Texas Senate to consider property tax relief, border security as House remains adjourned

The Senate will take up a border bill this week, but can’t make any changes to the House version.

By Sarah AschJune 5, 2023 10:45 am, ,

The Texas Senate will meet again tomorrow to continue working on the two issues Gov. Greg Abbott prioritized for the first special legislative session this year: property tax cuts and border security. 

Not so for the Texas House. In a move that surprised some, House Speaker Dade Phelan swiftly passed both measures and adjourned on the first day of the special session. 

This move left Lt. Gov Dan Patrick and the Senate no choice but to accept the House versions of each bill or end the session with nothing. 

Julián Aguilar, a reporter with the Texas Newsroom, said the Senate can’t make any changes if they want to pass either bill, since the House is already adjourned.

“Based on comments the lieutenant governor has made, it doesn’t look like they’re going to take any action on the House-backed plan on property taxes,” Aguilar said. “On the border security bill, which is House Bill 2 by Rio Grande City Republican Ryan Guillen, that one was referred to a border security committee in the Senate, and that one will be heard Tuesday morning.
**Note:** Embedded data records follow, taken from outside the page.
Computed values

1. orthorhombic Cd4 S3 Se2 Zn1 (No. 44): PBEsol (remark: doubtful) direction-averaged optical dielectric constant 7.070, lattice thermal conductivity at 300 K, averaged over x, y and z 5.025 W/m-K, mean phonon thermal conductivity κph at 300 K, excluding phonon-isotope scattering 5.110 W/m-K, orientationally averaged refractive index in the long-wavelength limit 2.659
2. ZnC4H4S4 (C2): PBEsol direction-averaged optical dielectric constant 3.873, orientationally averaged refractive index in the long-wavelength limit 1.968
3. BaLi2Te2 (I4/mmm): PBEsol (remark: doubtful) direction-averaged optical dielectric constant 6.945, lattice thermal conductivity at 300 K, averaged over x, y and z 1.896 W/m-K, in-plane (⊥ c) lattice thermal conductivity at 300 K 2.107 W/m-K, lattice thermal conductivity κL along c at 300 K 1.475 W/m-K, mean phonon thermal conductivity κph at 300 K, excluding phonon-isotope scattering 2.003 W/m-K, orientationally averaged refractive index in the long-wavelength limit 2.635
4. Sc2Se3 (C2/m): PBEsol (remark: doubtful) direction-averaged optical dielectric constant 10.53, orientationally averaged refractive index in the long-wavelength limit 3.245
5. cubic Cl6 Cs1 V1 (No. 216): PBEsol (remark: doubtful) direction-averaged optical dielectric constant 3.728, orientationally averaged refractive index in the long-wavelength limit 1.931
6. orthorhombic Be1 Cd1 Se2 (No. 31): PBEsol direction-averaged optical dielectric constant 7.015, orientationally averaged refractive index in the long-wavelength limit 2.648
7. tetragonal Mg1 N4 Sn1 Y2 (No. 121): N12 direction-averaged optical dielectric constant 6.300, orientationally averaged refractive index in the long-wavelength limit 2.510, ne − no 0.021
8. orthorhombic Ag1 Au1 Ca2 Te6 Y2 (No. 38): PBEsol (remark: doubtful) direction-averaged optical dielectric constant 11.40, orientationally averaged refractive index in the long-wavelength limit 3.377
9. tetragonal Li3 Nb1 O4 (No. 121): r²SCAN+D3(BJ) direction-averaged optical dielectric constant 3.050, orientationally averaged refractive index in the long-wavelength limit 1.746, ne − no -0.012
10. monoclinic Ir1 P1 Sb1 (No. 14), -1.5% biaxial strain in the (001) plane: PBEsol (remark: doubtful) direction-averaged optical dielectric constant 18.78, orientationally averaged refractive index in the long-wavelength limit 4.334
11. Al2SiO5 (Pnnm): r2SCAN direction-averaged optical dielectric constant 2.662, orientationally averaged refractive index in the long-wavelength limit 1.631; vs expt.: refractive index = 1.639 (andalusite, at 589 nm, mean over directions)
12. NaLa2TaS5O (P1): r2SCAN direction-averaged optical dielectric constant 6.614, orientationally averaged refractive index in the long-wavelength limit 2.572
13. wurtzite-derived Zn2PN3, +2% biaxial strain in the (010) plane, other dimensions held: r²SCAN+D4 direction-averaged optical dielectric constant 5.103, orientationally averaged refractive index in the long-wavelength limit 2.259
14. monoclinic La1 Nb1 O6 Sr2 (No. 12): GAM direction-averaged optical dielectric constant 4.620, orientationally averaged refractive index in the long-wavelength limit 2.149
15. monoclinic As3 In2 Na6 P1 (No. 8): r2SCAN (remark: doubtful) direction-averaged optical dielectric constant 7.546, orientationally averaged refractive index in the long-wavelength limit 2.747
16. cubic La1 Ni1 Sb1 (No. 216): PBEsol (remark: doubtful) direction-averaged optical dielectric constant 21.19, orientationally averaged refractive index in the long-wavelength limit 4.604
17. tetragonal Br3 Cs1 Pb1 (No. 140), -0.8% biaxial strain in the (110) plane: r2SCAN direction-averaged optical dielectric constant 4.073, orientationally averaged refractive index in the long-wavelength limit 2.018
18. orthorhombic Mg1 Sb2 Si1 (No. 33): PBEsol (remark: doubtful) direction-averaged optical dielectric constant 12.77, orientationally averaged refractive index in the long-wavelength limit 3.573
19. tetragonal H1 K2 Rb1 Te1 (No. 123): PBEsol direction-averaged optical dielectric constant 3.984, orientationally averaged refractive index in the long-wavelength limit 1.996, ne − no 0.009
20. tetragonal Ge2 O8 Ti1 Zr1 (No. 82): AM05 direction-averaged optical dielectric constant 5.726, orientationally averaged refractive index in the long-wavelength limit 2.393, ne − no -0.096
21. trigonal Cd1 K1 Li1 O2 (No. 156): r²SCAN+D3(BJ) direction-averaged optical dielectric constant 3.647, orientationally averaged refractive index in the long-wavelength limit 1.910
22. LiCaBi (P63mc): PBEsol (remark: doubtful) direction-averaged optical dielectric constant 8.748, lattice thermal conductivity at 300 K, averaged over x, y and z 3.641 W/m-K, in-plane (⊥ c) lattice thermal conductivity at 300 K 3.846 W/m-K, lattice thermal conductivity κL along c at 300 K 3.229 W/m-K, mean phonon thermal conductivity κph at 300 K, excluding phonon-isotope scattering 3.667 W/m-K, orientationally averaged refractive index in the long-wavelength limit 2.958
23. Rb2PbCl6 (P-3m1): PBEsol (remark: doubtful) direction-averaged optical dielectric constant 3.407, orientationally averaged refractive index in the long-wavelength limit 1.846
24. tetragonal Cd1 S2 Zn1 (No. 115): r²SCAN+D4 direction-averaged optical dielectric constant 5.497, orientationally averaged refractive index in the long-wavelength limit 2.345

But it’s the same situation. They cannot mark it up. They can’t amend it. They have to kick it out and vote on it as it was sent over from the House.”
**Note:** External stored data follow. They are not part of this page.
{"compound": "Mo", "space_group": "No. 229", "system": "P–vacancy complex, vacancies in equilibrium, under 1 bar each of PH3 and H2, if no compound forms", "method": "RPBE on rescaled r2SCAN geometries", "remark": "not checked against measurements; beyond the dilute limit, so only a formal value", "log10 of the solubility in P atoms per host atom (100 °C)": -0.3, "log10 of the solubility in P atoms per host atom (400 °C)": 0.6, "log10 of the solubility in P atoms per host atom (800 °C)": 1.1}
{"compound": "TiSi2", "space_group": "No. 70", "system": "P interstitial (P_i), P takes a site of Si and pushes that atom out, under 1 bar of P2, if no compound forms", "method": "RPBE on rescaled r2SCAN geometries", "remark": "not checked against measurements; a lower, broken-up form of the interstitial isn't counted", "log10 of the solubility in P atoms per host atom (100 °C)": -26.3, "log10 of the solubility in P atoms per host atom (400 °C)": -16.4, "log10 of the solubility in P atoms per host atom (800 °C)": -11.7}
{"compound": "Al3Sc", "space_group": "No. 221", "system": "P interstitial (P_i), under 1 bar of P2, if no compound forms", "method": "r²SCAN", "remark": "not checked against measurements", "log10 of the solubility in P atoms per host atom (100 °C)": -17.2, "log10 of the solubility in P atoms per host atom (400 °C)": -11.5, "log10 of the solubility in P atoms per host atom (800 °C)": -8.8}
{"compound": "IrAl", "space_group": "No. 221", "system": "P interstitial (P_i), under 1 bar of P2, if no compound forms", "method": "RPBE on rescaled r2SCAN geometries", "remark": "not checked against measurements; the real crystal is probably full of vacancies, unlike this ideal one; the small cell strains the interstitial, raising its energy", "log10 of the solubility in P atoms per host atom (100 °C)": -77.1, "log10 of the solubility in P atoms per host atom (400 °C)": -44.7, "log10 of the solubility in P atoms per host atom (800 °C)": -29.6}
{"compound": "Cu", "space_group": "Fm-3m", "system": "interstitial P, under 1 bar of P2, if no compound forms", "method": "r2SCAN+rVV10 on rescaled r2SCAN geometries", "remark": "not checked against measurements", "log10 of the solubility in P atoms per host atom (100 °C)": -23.4, "log10 of the solubility in P atoms per host atom (400 °C)": -14.6, "log10 of the solubility in P atoms per host atom (800 °C)": -10.5}
{"compound": "W", "space_group": "No. 229", "system": "P interstitial (P_i), under 1 bar each of PH3 and H2, if no compound forms", "method": "r2SCAN+rVV10 on rescaled r2SCAN geometries", "remark": "not checked against measurements", "log10 of the solubility in P atoms per host atom (100 °C)": -76.2, "log10 of the solubility in P atoms per host atom (400 °C)": -41.9, "log10 of the solubility in P atoms per host atom (800 °C)": -25.9}
{"compound": "NiSi", "space_group": "No. 62", "system": "P interstitial (P_i), P takes a site of Ni and pushes that atom out, under 1 bar of P2, if no compound forms", "method": "r²SCAN", "remark": "not checked against measurements", "log10 of the solubility in P atoms per host atom (100 °C)": -29.9, "log10 of the solubility in P atoms per host atom (400 °C)": -18.8, "log10 of the solubility in P atoms per host atom (800 °C)": -13.6}
{"compound": "Ir", "space_group": "Fm-3m", "system": "P trapped at a vacancy, vacancies in equilibrium, under 1 bar each of PH3 and H2, if no compound forms", "method": "r²SCAN", "remark": "not checked against measurements", "log10 of the solubility in P atoms per host atom (100 °C)": -13.8, "log10 of the solubility in P atoms per host atom (400 °C)": -6.5, "log10 of the solubility in P atoms per host atom (800 °C)": -3.0}
{"compound": "RuAl", "space_group": "No. 221", "system": "P interstitial (P_i), under 1 bar each of PH3 and H2, if no compound forms", "method": "r²SCAN", "remark": "not checked against measurements", "log10 of the solubility in P atoms per host atom (100 °C)": -36.6, "log10 of the solubility in P atoms per host atom (400 °C)": -20.1, "log10 of the solubility in P atoms per host atom (800 °C)": -12.3}
{"compound": "Ru", "space_group": "No. 194", "system": "P interstitial (P_i), under 1 bar each of PH3 and H2, if no compound forms", "method": "r²SCAN", "remark": "not checked against measurements; the small cell strains the interstitial, raising its energy", "log10 of the solubility in P atoms per host atom (100 °C)": -44.5, "log10 of the solubility in P atoms per host atom (400 °C)": -24.6, "log10 of the solubility in P atoms per host atom (800 °C)": -15.2}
Calculated properties

According to r2SCAN shifted to the HSE06 gap, AmZrO3 in Pnma has a long-wavelength index of refraction of 2.64, a high-frequency dielectric constant of 7.00, a n(589 nm) of 3.16, a zero-frequency electronic birefringence Δn(0) of 0.059, a birefringence Δn at 589 nm of 0.103 and a photon energy hν at the 1 per micron onset of direct absorption of 1.58 eV.
At the r2SCAN+rVV10 shifted to the HSE06 gap level, monoclinic Ag2HgGeTeS3 in Cm, No. 8 shows a long-wavelength index of refraction of 2.88, a high-frequency dielectric constant of 8.29, a n(589 nm) of 3.11, a zero-frequency electronic birefringence Δn(0) of 0.110, a birefringence Δn at 589 nm of 0.393 and a photon energy hν at the 1 per micron onset of direct absorption of 0.99 eV.
At the r2SCAN shifted to the HSE06 gap level, tetragonal Ra2CuAmO6 in I4/mmm, No. 139 shows a long-wavelength index of refraction of 2.61, a high-frequency dielectric constant of 6.80, a n(589 nm) of 3.07, a zero-frequency electronic birefringence Δn(0) of 0.602, a birefringence Δn at 589 nm of 1.355 and a photon energy hν at the 1 per micron onset of direct absorption of 1.80 eV.
According to r2SCAN+rVV10 shifted to the HSE06 gap, monoclinic C5H10F2N2 in C2/c, No. 15 has a long-wavelength index of refraction of 1.55, a high-frequency dielectric constant of 2.40, a n(589 nm) of 1.56, a zero-frequency electronic birefringence Δn(0) of 0.035, a birefringence Δn at 589 nm of 0.036 and a reciprocal dispersive power of 74.
According to r2SCAN+rVV10 shifted to the HSE06 gap, monoclinic NaAg2SnCl8 in P2/m, No. 10 has a long-wavelength index of refraction of 3.02, a high-frequency dielectric constant of 9.10, a n(589 nm) of 1.95, a zero-frequency electronic birefringence Δn(0) of 2.321, a birefringence Δn at 589 nm of 0.193 and a photon energy hν at the 1 per micron onset of direct absorption of 0.50 eV.
At the r2SCAN shifted to the HSE06 gap level, monoclinic CaAgF6 in C2/m, No. 12 shows a long-wavelength index of refraction of 2.10, a high-frequency dielectric constant of 4.43, a n(589 nm) of 2.92, a zero-frequency electronic birefringence Δn(0) of 0.520, a birefringence Δn at 589 nm of 1.730 and a photon energy hν at the 1 per micron onset of direct absorption of 2.07 eV.
According to r2SCAN+rVV10 shifted to the HSE06 gap, monoclinic GaUBr6 in C2/m, No. 12 has a long-wavelength index of refraction of 2.34, a high-frequency dielectric constant of 5.49, a n(589 nm) of 1.90, a zero-frequency electronic birefringence Δn(0) of 0.490, a birefringence Δn at 589 nm of 1.062 and a photon energy hν at the 1 per micron onset of direct absorption of 1.56 eV.
At the r2SCAN+rVV10 shifted to the HSE06 gap level, C3H5ClCu2N4S in C2/c shows a long-wavelength index of refraction of 1.87, a high-frequency dielectric constant of 3.51, a n(589 nm) of 1.93, a zero-frequency electronic birefringence Δn(0) of 0.134, a birefringence Δn at 589 nm of 0.153 and a reciprocal dispersive power of 19.
At the r2SCAN+rVV10 shifted to the HSE06 gap level, monoclinic RuHBrCl6 in C2, No. 5 shows a long-wavelength index of refraction of 2.24, a high-frequency dielectric constant of 5.02, a n(589 nm) of 2.09, a zero-frequency electronic birefringence Δn(0) of 0.618, a birefringence Δn at 589 nm of 0.396 and a photon energy hν at the 1 per micron onset of direct absorption of 1.62 eV.
At the r2SCAN+rVV10 shifted to the HSE06 gap level, monoclinic C2H3CdCl2N3S in P21/c, No. 14 shows a long-wavelength index of refraction of 1.84, a high-frequency dielectric constant of 3.37, a n(589 nm) of 1.87, a zero-frequency electronic birefringence Δn(0) of 0.219, a birefringence Δn at 589 nm of 0.241 and a reciprocal dispersive power of 31.
According to r2SCAN+U shifted to the HSE06 gap, cubic potassium hexafluoromolybdate(III) in Fm-3m, No. 225 has a long-wavelength index of refraction of 1.46, a high-frequency dielectric constant of 2.13, a n(589 nm) of 1.47, a reciprocal dispersive power of 66, a photon energy hν at the 1 per micron onset of direct absorption of 7.23 eV and a calculated excess of the optical onset over the energy gap of 3.73 eV.
According to r2SCAN+rVV10 shifted to the HSE06 gap, Mg2SiSe4 in I-42m has a long-wavelength index of refraction of 2.21, a high-frequency dielectric constant of 4.89, a n(589 nm) of 2.31, a zero-frequency electronic birefringence Δn(0) of 0.055, a birefringence Δn at 589 nm of 0.056 and a reciprocal dispersive power of 17.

Aguilar said HB 2 targets small human smuggling operations at the border, including stash houses. 

“Stash houses are houses based on the border that are sort of the midway point for the smugglers and their network. This is where sometimes dozens and dozens, if not more, migrants are kept in usually pretty horrible conditions against their will, waiting for the next leg of their transport,” he said. “HB 2 increases the penalty for operating a stash house to at least ten years in prison. And this goes for the same thing for human smuggling, which people thought the penalties were also pretty low.”

Aguilar said there is a matching Senate bill with the same language, and it is possible the Senate decides to pass the House version despite the House’s adjournment. 
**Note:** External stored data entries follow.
Simulation summary

Q: What does r2SCAN give for ordered CaBr1.5Cl0.5 [Pm, no. 6] (uniaxially strained by +2.4% along [001])?
A: The hole conductivity effective mass (directional harmonic mean) is 1.755 m0, the energy relative to the unstrained structure is 1.074 meV atom⁻¹ and the applied uniaxial stress (σ > 0 for tension) is 0.478 GPa.

Q: What does rSCAN give for ordered Sc0.5Al0.5N [R-3m, no. 166] (uniaxially strained by +1% along [11-20])?
A: The hole conductivity effective mass (directional harmonic mean) is 0.477 m0, the energy relative to the unstrained structure is 1.156 meV atom⁻¹ and the applied uniaxial stress (σ > 0 for tension) is 3.984 GPa.

Q: What does PBEsol give for Li4CaSe2I2 [P4/mmm]?
A: The hole conductivity effective mass (directional harmonic mean) is 0.608 m0, the G_Hill is 11.29 GPa, the Hill-averaged Young's modulus is 29.47 GPa, the c11 is 40.18 GPa and the c12 is 19.36 GPa.

Q: What does PBE give for ordered Sn0.25Si0.75O2 [C2, no. 5] ((001) plane strained biaxially by -1%) (remark: doubtful)?
A: The hole conductivity effective mass (directional harmonic mean) is 4.375 m0.

Task: estimate the mBJ result for Sc2PbZrO6 [P4/mmm] (remark: doubtful).
Answer: hole conductivity effective mass (directional harmonic mean) 1.456 m0

Task: estimate the PBEsol result for SnC3O8 [C2/m, no. 12] (remark: doubtful).
Answer: hole conductivity effective mass (directional harmonic mean) 0.636 m0

Q: What does PBEsol give for Ba2LaNbO6 [C2/m, no. 12] ((100) plane strained biaxially by -2%) (remark: doubtful)?
A: The hole conductivity effective mass (directional harmonic mean) is 1.775 m0.

Task: estimate the LDA result for ordered MoS0.5Se1.5 [P3m1, no. 156] (+3.6% [0001] uniaxial strain, lateral dimensions fixed).
Answer: hole conductivity effective mass (directional harmonic mean) 1.402 m0

Q: What does GFN1-xTB (tight binding) give for WMo2S4Se2 [Cm, no. 8]?
A: The hole conductivity effective mass (directional harmonic mean) is 1.256 m0.

Task: estimate the r2SCAN+rVV10 result for GeSn3O4 [P4mm] (remark: doubtful).
Answer: hole conductivity effective mass (directional harmonic mean) 1.957 m0

Task: estimate the PBE result for Co2SbAsS2 [P21, no. 4] ((001) plane strained biaxially by -1.6%).
Answer: hole conductivity effective mass (directional harmonic mean) 0.496 m0, energy relative to the unstrained structure 8.248 meV atom⁻¹ and average in-plane stress (σxx + σyy)/2 (tensile > 0) -5.345 GPa

Task: estimate the PBEsol result for CuGaW2O8 [C2/c, no. 15] ((100) plane strained biaxially by +1%).
Answer: hole conductivity effective mass (directional harmonic mean) 2.043 m0, energy relative to the unstrained structure 1.623 meV atom⁻¹ and average in-plane stress (σxx + σyy)/2 (tensile > 0) 2.684 GPa

Task: estimate the PBEsol result for HfMoO5 [Pm, no. 6] ((001) plane strained biaxially by +0.75%).
Answer: hole conductivity effective mass (directional harmonic mean) 1.993 m0, energy relative to the unstrained structure 1.027 meV atom⁻¹ and average in-plane stress (σxx + σyy)/2 (tensile > 0) 1.954 GPa

Q: What does LDA give for ordered CsPbCl1.5Br1.5 [Pmmm, no. 47] (uniaxially strained by +1.6% along [010])?
A: The hole conductivity effective mass (directional harmonic mean) is 0.156 m0.

Task: estimate the SCAN result for ordered Sn0.5GeSi1.5N4 [Pm, no. 6] (at a pressure of 5 GPa) (remark: doubtful).
Answer: hole conductivity effective mass (directional harmonic mean) 1.740 m0

Q: What does r2SCAN+D3(BJ) give for LiOH [P4/nmm, no. 129]?
A: The hole conductivity effective mass (directional harmonic mean) is 1.838 m0.

Task: estimate the optB88-vdW result for WMoO6 [Pm] (+3.6% biaxial strain in the (001) plane, other dimensions held) (remark: doubtful).
Answer: hole conductivity effective mass (directional harmonic mean) 2.023 m0

Task: estimate the PBEsol result for GaAl5P6 [Cm, no. 8] ((100) plane strained biaxially by +2%).
Answer: hole conductivity effective mass (directional harmonic mean) 0.319 m0, energy relative to the unstrained structure 6.189 meV atom⁻¹ and average in-plane stress (σxx + σyy)/2 (tensile > 0) 2.407 GPa

Q: What does GFN1-xTB (tight binding) give for ordered Sn0.2Si0.8C [I-4m2, no. 119] ((100) plane strained biaxially by +3%) (remark: doubtful)?
A: The hole conductivity effective mass (directional harmonic mean) is 0.828 m0.

Q: What does PBEsol give for ordered Sc0.75In0.25N [C2/m, no. 12] ((001) plane strained biaxially by -1%)?
A: The hole conductivity effective mass (directional harmonic mean) is 0.407 m0, the energy relative to the unstrained structure is 3.487 meV atom⁻¹ and the average in-plane stress (σxx + σyy)/2 (tensile > 0) is -4.670 GPa.

Task: estimate the SCAN result for cubic KTaO3 (remark: doubtful).
Answer: hole conductivity effective mass (directional harmonic mean) 1.467 m0

Q: What does PBE give for LuGaAl2O6 [Cm, no. 8] (remark: doubtful)?
A: The hole conductivity effective mass (directional harmonic mean) is 3.454 m0.

Task: estimate the PBE+D3(BJ) result for MoW3S6Se2 [Cm] (+0.8% uniaxial strain along [001]).
Answer: hole conductivity effective mass (directional harmonic mean) 0.700 m0, energy relative to the unstrained structure 0.731 meV atom⁻¹ and applied uniaxial stress (σ > 0 for tension) 1.744 GPa

Q: What does LDA give for InAuS3 [Cc, no. 9] ((001) plane strained biaxially by +1.5%) (remark: doubtful)?
A: The hole conductivity effective mass (directional harmonic mean) is 1.425 m0.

The same cannot be said for property tax relief, where there are more differences between the House and Senate plans.

“The House plan would reduce property taxes for all property owners, which includes commercial properties and residential homeowners. What the Senate proposal does is it leans more heavily for relief on the homeowners,” Aguilar said. “According to our friends at the Texas Tribune, who did an analysis of both versions, the Senate bill would save homeowners $400 a year more than the House bill version.”

Gov. Greg Abbott has backed the House bill, but Patrick — as well as property rights groups and some far right organizations — prefer the Senate plan.

“You have Gov. Abbott and the folks on the House side saying, ‘look, our House bill is the first in many steps we have to take to eliminate property taxes altogether.’ The lieutenant governor fired back and said that’s not a realistic plan,” Aguilar said. “So this is where the staring contest is right now. And as the governor said last week when he was giving a recap of the session, he said he’s going to call him back as many times as it takes, not only for property taxes, but other items down the agenda. You know, so it’s going to be a long summer for these folks that were hoping to get it all done.”

Aguilar said the Senate could also vote other border security bills out of committee this week, but with no House in session to take those items up, that is as far as those bills can go. 

“These include other measures that folks wanted to add on to the call on border security. We’re talking about some very conservative folks that are watching the border, Texans for Strong Borders and groups like that,” he said. “The governor has made it no surprise that he plans on calling them back for several special sessions on other matters. So if property taxes doesn’t get done and it’s looking like it’s not going to get done unless some legislative miracle happens where the Senate decides to take the House version as filed, then we’re back at square one, at least on that issue.”